From: Natarajan, Janakarajan
Date: Fri Oct 11 2019 - 12:58:35 EST

On 10/10/2019 6:22 AM, Thomas Renninger wrote:
> On Monday, October 7, 2019 11:11:30 PM CEST Natarajan, Janakarajan wrote:
>> On 10/5/2019 7:40 AM, Thomas Renninger wrote:
> ...
>>>> APERF/MPERF from CPL > 0) and avoid using the msr module (patch 2).
>>> And this one only exists on latest AMD cpus, right?
>> Yes. The RDPRU instruction exists only on AMD cpus.
>>>> However, for systems that provide an instruction to get register values
>>>> from userspace, would a command-line parameter be acceptable?
>>> Parameter sounds like a good idea. In fact, there already is such a
>>> paramter.
> cpupower monitor --help
>>> -c
>>> Schedule the process on every core before starting and
>>> ending
>>> measuring.
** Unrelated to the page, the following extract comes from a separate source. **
[2.383088, 1.214992, 17.780225], [0.714849, -0.955678, 18.603239], [2.354577, 4.171815, 19.378774], [0.712235, 1.949292, 20.078549], [2.358984, -0.242686, 20.806922], [0.815514, 6.248283, 0.429108], [2.467975, 4.060018, 1.153963], [0.81206, 1.826955, 1.850237], [2.459165, 6.961497, 2.638243], [0.805301, 4.801414, 3.473601], [2.45554, 2.53968, 3.996342], [0.798176, 0.263738, 4.738164], [2.387929, 2.868247, 15.15764], [0.716067, 0.496703, 15.144309], [2.370991, 5.713635, 13.792362], [0.75451, 3.448586, 13.101993], [2.419231, 1.197245, 12.53609], [0.765027, 6.381825, 11.690814], [2.412268, 4.136591, 10.930129], [0.773707, 1.892456, 10.257295], [2.424106, -0.346648, 9.484026], [0.776864, 4.844174, 8.613803], [2.433173, 2.577557, 8.099097], [0.778297, 0.292809, 7.365965], [2.44475, 5.521347, 6.030584], [0.78955, 3.197889, 6.048466], [5.742365, 5.735239, 16.518754], [4.025259, 3.526021, 17.245599], [5.670795, 1.222019, 17.791076], [4.017238, -0.968098, 18.631763], [5.681305, 4.175018, 19.379313], [4.016311, 1.944648, 20.078544], [5.669374, -0.241582, 20.807944], [4.120353, 6.252438, 0.434086], [5.770739, 4.060832, 1.154482], [4.11612, 1.827731, 1.855248], [5.764827, 6.961939, 2.638416], [4.111341, 4.801977, 3.473508], [5.762408, 2.539835, 3.997033], [4.103822, 0.264946, 4.737901], [5.704609, 2.869741, 15.16436], [4.047514, 0.429907, 15.155756], [5.795393, 5.712685, 13.808558], [4.068715, 3.502302, 13.069313], [5.713741, 1.190351, 12.545086], [4.076683, 6.368406, 11.668835], [5.739353, 4.133954, 10.92942], [4.076336, 1.887217, 10.258957], [5.733979, -0.347286, 9.484024], [4.083185, 4.8485, 8.609974], [5.737206, 2.576972, 8.099742], [4.083031, 0.294148, 7.362519], [5.751023, 5.52052, 6.031503], [4.097229, 3.200207, 6.04851], [8.980823, 5.7576, 16.473182], [7.340073, 3.467297, 17.213923], [8.983914, 1.210696, 17.749168], [7.331178, -0.952404, 18.603623], [8.975435, 4.172883, 19.378682], [7.320932, 1.951499, 20.081837], [8.971583, -0.246371, 20.802016], [7.425706, 6.248751, 0.430445], [9.077548, 4.058273, 1.149452], [7.4199, 1.827244, 1.850947], [9.07004, 6.961897, 2.636433], [7.417039, 4.801774, 3.473869], [9.066803, 2.539183, 3.993767], [7.410066, 0.264096, 4.738503], [9.004494, 2.813591, 15.160961], [7.378629, 0.496866, 15.164735], [9.03596, 5.739399, 13.832696], [7.378889, 3.44475, 13.103074], [9.023336, 1.186662, 12.572773], [7.380805, 6.37926, 11.690061], [9.033422, 4.136249, 10.930502], [7.378919, 1.891071, 10.25875], [9.037328, -0.349735, 9.489602], [7.389156, 4.844254, 8.614509], [9.042452, 2.573318, 8.104568], [7.387294, 0.292491, 7.36619], [9.055609, 5.520846, 6.031464], [7.404917, 3.197754, 6.048886]]}, "relaxed_by_dft_angstrom": {"symbols": ["Ta", "Ta", "Ta", "Ta", "Ta", "Ta", "Ta", "Ta", "Ta", "Ta", "Ta", "Ta", "Ta", "Ta", "Ta", "Ta", "Ta", "Ta", "Ta", "Ta", "Ta", "Ta", "Ta", "Ta", "Ta", "Ta", "Ta", "Ta", "Ta", "Ta", "Ta", "Ta", "Ta", "Ta", "Ta", "Ta", "Ta", "Ta", "Ta", "Ta", "Ta", "Ta", "Ta", "Na", "Ta", "Ta", "Ta", "Ta", "Ta", "Ta", "Ta", "Ta", "Ta", "Ta", "Ta", "Ta", "Ta", "Ta", "Ta", "Ta", "Ta", "Ta", "Ta", "Ta", "Ta", "Ta", "Ta", "Ta", "Ta", "Ta", "Ta", "Ta", "Ta", "Ta", "Ta", "Ta", "Ta", "Ta", "Ta", "Ta", "Ta", "Ta", "Ta", "Ta"], "cell": [[9.9156, 0.0, 0.0], [0.0, 7.390652, 0.0], [-0.110173, -1.354953, 21.16825]], "positions": [[2.306634, 5.757226, 16.509367], [0.718855, 3.455875, 17.22792], [2.382822, 1.217247, 17.763385], [0.712852, -0.957079, 18.591767], [2.360153, 4.168822, 19.3825], [0.713068, 1.941941, 20.073056], [2.35726, -0.243721, 20.809663], [0.815738, 6.245367, 0.42718], [2.469501, 4.061272, 1.150633], [0.817236, 1.829997, 1.84497], [2.461952, 6.966308, 2.631163], [0.807009, 4.803571, 3.47899], [2.461126, 2.540872, 3.995001], [0.81172, 0.263748, 4.736485], [2.396627, 2.889755, 15.163101], [0.735927, 0.519086, 15.169047], [2.361983, 5.7348, 13.798276], [0.757397, 3.439563, 13.088603], [2.424989, 1.190793, 12.554884], [0.763896, 6.374401, 11.689736], [2.415999, 4.127918, 10.929173], [0.766717, 1.881682, 10.262382], [2.41929, -0.350082, 9.476951], [0.773317, 4.840557, 8.616601], [2.427531, 2.576878, 8.104493], [0.769486, 0.291551, 7.366328], [2.443368, 5.515451, 6.04554], [0.7899, 3.188407, 6.046284], [5.734369, 5.753784, 16.511963], [4.026143, 3.521567, 17.260096], [5.671388, 1.217437, 17.768248], [4.021685, -0.972885, 18.63666], [5.678085, 4.168344, 19.382867], [4.018151, 1.943199, 20.072723], [5.675926, -0.243512, 20.81033], [4.123142, 6.250302, 0.429872], [5.774713, 4.061215, 1.151113], [4.120865, 1.831658, 1.850283], [5.77207, 6.965969, 2.631787], [4.113375, 4.806157, 3.475652], [5.765078, 2.540482, 3.995761], [4.11837, 0.261872, 4.735627], [5.694113, 2.889448, 15.162393], [4.045675, 0.465613, 15.15856], [5.782705, 5.73945, 13.801215], [4.065566, 3.496639, 13.063105], [5.704322, 1.190986, 12.560839], [4.071232, 6.358347, 11.660833], [5.729959, 4.128334, 10.929954], [4.073284, 1.882427, 10.259708], [5.733672, -0.349822, 9.479018], [4.081437, 4.841309, 8.61682], [5.73475, 2.577054, 8.105413], [4.075741, 0.302039, 7.360769], [5.751206, 5.51382, 6.041703], [4.096818, 3.196547, 6.049289], [8.973377, 5.741411, 16.466597], [7.335163, 3.452712, 17.229116], [8.985536, 1.204193, 17.745851], [7.332474, -0.959143, 18.594857], [8.977127, 4.169812, 19.376883], [7.323569, 1.941647, 20.073381], [8.974985, -0.251315, 20.791897], [7.430541, 6.245525, 0.427648], [9.079735, 4.057331, 1.151146], [7.424189, 1.829717, 1.845211], [9.075072, 6.964331, 2.630482], [7.419078, 4.803423, 3.479011], [9.070899, 2.5401, 3.992586], [7.426396, 0.26327, 4.736699], [9.00394, 2.839811, 15.15798], [7.355492, 0.519087, 15.157672], [9.036106, 5.734181, 13.82897], [7.372184, 3.443407, 13.091155], [9.021376, 1.183759, 12.578355], [7.37694, 6.376473, 11.693864], [9.030172, 4.131752, 10.935425], [7.380023, 1.882262, 10.262964], [9.033407, -0.354164, 9.494819], [7.388812, 4.840669, 8.616635], [9.038893, 2.570861, 8.104229], [7.378471, 0.292327, 7.366436], [9.054949, 5.51189, 6.045596], [7.404282, 3.187881, 6.046856]]}}], "run_times": ["r²SCAN equation of state in the DFT code (1 atoms): 13 s on 16 vCPUs (Intel Xeon).", "vibrations with the learned potential PET-OMat (128 atoms): 99 s on 16 vCPUs (AMD EPYC).", "search for sites, and vibrations, with the learned potential PET-OMat, 4 runs (80 to 128 atoms): 123 to 292 s each on 16 vCPUs (AMD EPYC).", "r²SCAN relaxation, 13 runs (80 to 128 atoms): 41 to 1,173 s each on 16 vCPUs (AMD EPYC, Intel Xeon).", "search for the boundary's structure with the learned potential PET-OMat, 3 runs (80 to 108 atoms): 35 to 61 s each on 16 vCPUs (AMD EPYC)."]}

This could be needed for the Idle_Stats monitor when no other
>>> MSR based monitor (has to be run on the core that is measured) is run in
>>> parallel. This is to wake up the processors from deeper sleep states and
>>> let the kernel reaccount its cpuidle (C-state) information before reading
>>> the cpuidle timings from sysfs.
>>> Best is you exchange the order of your patches. The 2nd looks rather
>>> straight forward and you can add my reviewed-by.
>> The RDPRU instruction reads the APERF/MPERF of the cpu on which it is
>> running. If we do not schedule it on each cpu specifically, it will read the APERF/MPERF
>> of the cpu in which it runs/might happen to run on, which will not be the correct behavior.
> Got it. And I also didn't fully read -c. I now remember.. For C-states accounting
> you want to have each CPU woken up at measure start and end for accurate measuring.
> It's a pity that the monitors do the per_cpu calls themselves.
> So a general idle-monitor param is not possible or can only done by for example by
> adding a flag to the cpuidle_monitor struct:
> struct cpuidle_monitor
> unsigned int needs_root:1
> unsigned int per_cpu_schedule:1
> not sure whether a:
> struct {
> unsigned int needs_root:1
> unsigned int per_cpu_schedule:1
> } flags
> should/must be put around in a separate cleanup patch (and needs_root users adjusted).
> You (and other monitors for which this might make sense) can then implement
> the per_cpu_schedule flag. In AMD case you might want (you have to)
> directly set it.
> All around a -b/-u (--bind-measure-to-cpu, --unbind-measure-to-cpu)
> parameter could be added at some point of time if it matters. And monitors
> having this could bind or not.
> This possibly could nuke out -c param. Or at least the idle state counter
> monitor could do it itself. But don't mind about this.
> What do you think?

This is a good suggestion. I can submit a v2 with:

a) a patch to readjust the needs_root variable

b) a patch to introduce and use the per_cpu_schedule

c) a patch to introduce and use the RDPRU instruction

> And you should be able to re-use the bind_cpu function used in -c case?

Yes. I noticed that bind_cpu() is doing what I need. I will use that.



> Thomas